First, today was the wedding of Bhutan’s charming young king Wangchuck to his longtime girlfriend, Jetsun Pema, a commoner. Not much was said about the bride in the SF Chronicle article, except that the king desired a queen who was “a good human being as well as unwavering in her commitment to the people and the country.” He found all that in his sweet fiance.
In addition to this being a heartwarming union, the following caught my eye:
Wangchuck’s father, the country’s revered fourth king, introduced to the world the philosophy of Gross National Happiness, the idea that spiritual and mental well-being matter as much as money, and that material gain should not come at the expense of the environment or culture.
I started thinking about how Gross National Happiness could be connected to marriage. The plot began to thicken after I read today’s Second Noteworthy Thing….
Today abcNews.com reported that couples who are focused on earning and spending money tend to have significantly less happy marriages. A Brigham Young University study found that “materialism was associated with spouses having lower levels of responsiveness and less emotional maturity. Materialism was also linked to less effective communication, higher levels of negative conflict, lower relationship satisfaction, and less marriage stability.”
There are several possible explanations for the findings. Firstly, materialism may be the indicator of a slew of other problems, such as childhood neglect, low self-esteem, or compulsions, that are the real root of marriage problems. Materialistic traits have also been found to go hand-in-hand with a whole host of problematic behaviors. “People who are materialistic tend to be narcissistic and concerned with impressing people,” said Dr. Heitler, interviewed for the article.”They have a tendency to be anxious, depressed, have relatively poor relationship skills and have low self-esteem. These qualities in turn can cause marital problems.”
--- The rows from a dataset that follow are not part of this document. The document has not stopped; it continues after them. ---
| Formula | Space group | Case | Method | Remark | Enthalpy of formation [eV/atom] | observed |
|---|---|---|---|---|---|---|
| monoclinic zirconium tungsten tin sulfide ZrWSn₂S₈ | C2/m | - | r²SCAN | - | -0.8 | - |
| tetragonal lanthanum cobalt nickel germanide LaCoNiGe₂ | P4/nmm | SL with (m, n) = (1, 1) | GGA-PBE | - | -0.6 | - |
| hexagonal Cd₂TeSe | P6₃mc | - | PET-OMat-S (machine-learned potential) | - | -0.5 | - |
| Be2YNbSi2 | P-3m1 | - | r²SCAN | - | -0.6 | - |
| MoWAl2N4 | P3m1 | 1 + 1 superlattice | LDA | - | -0.9 | - |
| rhombohedral perovskite AlLaO₃ | - | - | GGA-PBEsol | - | -3.4 | formation enthalpy -1801.6 kJ/mol, or -3.7345 eV/atom (perovskite, 298 K) |
| orthorhombic potassium platinum selenide K₂PtSe₂ | Immm | - | PET-MAD-S 1.6 (machine-learned potential) | - | -1.1 | - |
| orthorhombic Na₂GeO₃ | Cmc2₁ | - | LDA | - | -2.1 | - |
| tetragonal Mn₂Co₂SbAs | P4̄m2 | SL with (m, n) = (2, 2) | r²SCAN | doubtful: it includes the strain energy of another functional's geometry | -0.2 | - |
| tetragonal CsSnBrICl | P4/mmm | SL with (m, n) = (2, 2) | PET-OMAD-S (machine-learned potential) | - | -1.3 | - |
| trigonal cadmium mercury zinc sulfide CdHgZn₂S₄ | P3m1 | SL with (m, n) = (2, 2) | PET-MAD-S 1.6+D3(BJ) (machine-learned potential) | - | -0.8 | - |
| tetragonal MnCoPtNi intermetallic | P4mm | - | GGA-PBE | doubtful: it includes the strain energy of another functional's geometry | 0.0 | - |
First-principles data

formula & symmetry & method & volume [Å³ per atom] \\
\hline
C$_{9}$H$_{7}$Sb$_{3}$ & No. 2 & rVV10 & 12.7 \\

Within PBEsol, KCO3 [R-3c] (remark: without LO-TO splitting) is found to have a highest phonon wavenumber at q = 0 (without LO–TO splitting) of 1441 cm^-1.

Calculated properties

At the r2SCAN+rVV10 level, NaGe3N4 [Pbca] shows a cell volume per atom of 12.5 A^3/atom.
At the GGA-PBEsol level, Zr2MoN2 [#129] shows a formation enthalpy of -1.55 eV/atom.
PBE run on Cd2SnO4 (Pbam), (010) surface, 14.9 Å film finished: surface energy γ = 0.97 J m-2
PBEsol run on RbKSn2O3 (R-3m) finished: average electron effective mass = 0.31 m₀
PBEsol run on FeB-type YNi (010) surface, 6.1 Å thick film finished: surface energy γ = 1.45 J m-2
PET-OMat-S+D3(BJ) (machine-learned potential) run on ordered Bi2S0.5Se2.5 (#6), free-standing 2D crystal, 1 layer thick finished: formation energy per atom = -0.34 eV atom⁻¹
r2SCAN+rVV10 run on zincblende Si0.5Ge0.5 (110) surface, film thickness: 3.9 Å, termination: H finished: ionization potential = 5.14 eV
rev-vdW-DF2 run on ordered W0.5Mo0.5Se1.5Te0.5 (#156), neutral selenium-on-molybdenum antisite defect (Se_Mo), cell size N_atoms = 24 finished: mean radial shift ⟨Δr⟩ of the defect's first neighbours (negative if inward) = 0.107 Å, largest host-atom relaxation distance = 0.239 Å
MS2 run on MgCu4Sn (#216), indium incorporated on the magnesium sublattice (In_Mg), 1 out of 4 (remark: doubtful: it includes the strain energy of another functional's geometry) finished: substitutional energy = 0.75 eV
PBE run on ordered Mg0.25Hg0.25Zn0.5S (#156), neutral missing mercury atom (v_Hg), cell size N_atoms = 32 (remark: doubtful) finished: total spin moment per cell = 0.150 Bohr magnetons, largest local magnetic moment (spin contribution) = 0.037 Bohr magnetons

Calculated properties

InGaAl2Sb3As in Cm
functional: MACE-MPA-0 (machine-learned potential)
V/N: 23.8 Å³ per atom

Sc2MgSiN4 in I-42m, no. 121, on the lattice of MgGa2SiN4
functional: HSE
theoretical band gap: 3.46 eV

TiYSe in P4/nmm, no. 129
functional: MACE-MPA-0 (machine-learned potential)
Hill shear modulus: 41.43 GPa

On the other hand, it could simply be that an individual’s obsession with keeping up with the Joneses leaves him little time to work on his marriage.
Financial stability is important in keeping a marriage strong and happy. However, studies have shown that once individuals get beyond the amount of money needed to keep them secure and free, happiness does not continue to increase with higher income or more “stuff”. In fact, more assets and belongings actually increase stress. So back to Bhutan and the idea of Gross National Happiness. I agree that happiness and wellbeing are far more important than what you spend. I challenge you to start thinking about your Gross Domestic Happiness just like any other asset. It is just as–if not more– important as your finances. Check in on the account once an a while. Do you need to invest a little more? Knowing how to communicate in a relationship is essential for this.
I wish King Wangchuck and Queen Jetsun Pema a long and happy marriage. I hope the national values instilled by Wangchuck’s father will help keep the destructiveness of materialism far from their home and the homes of Bhutan’s citizens.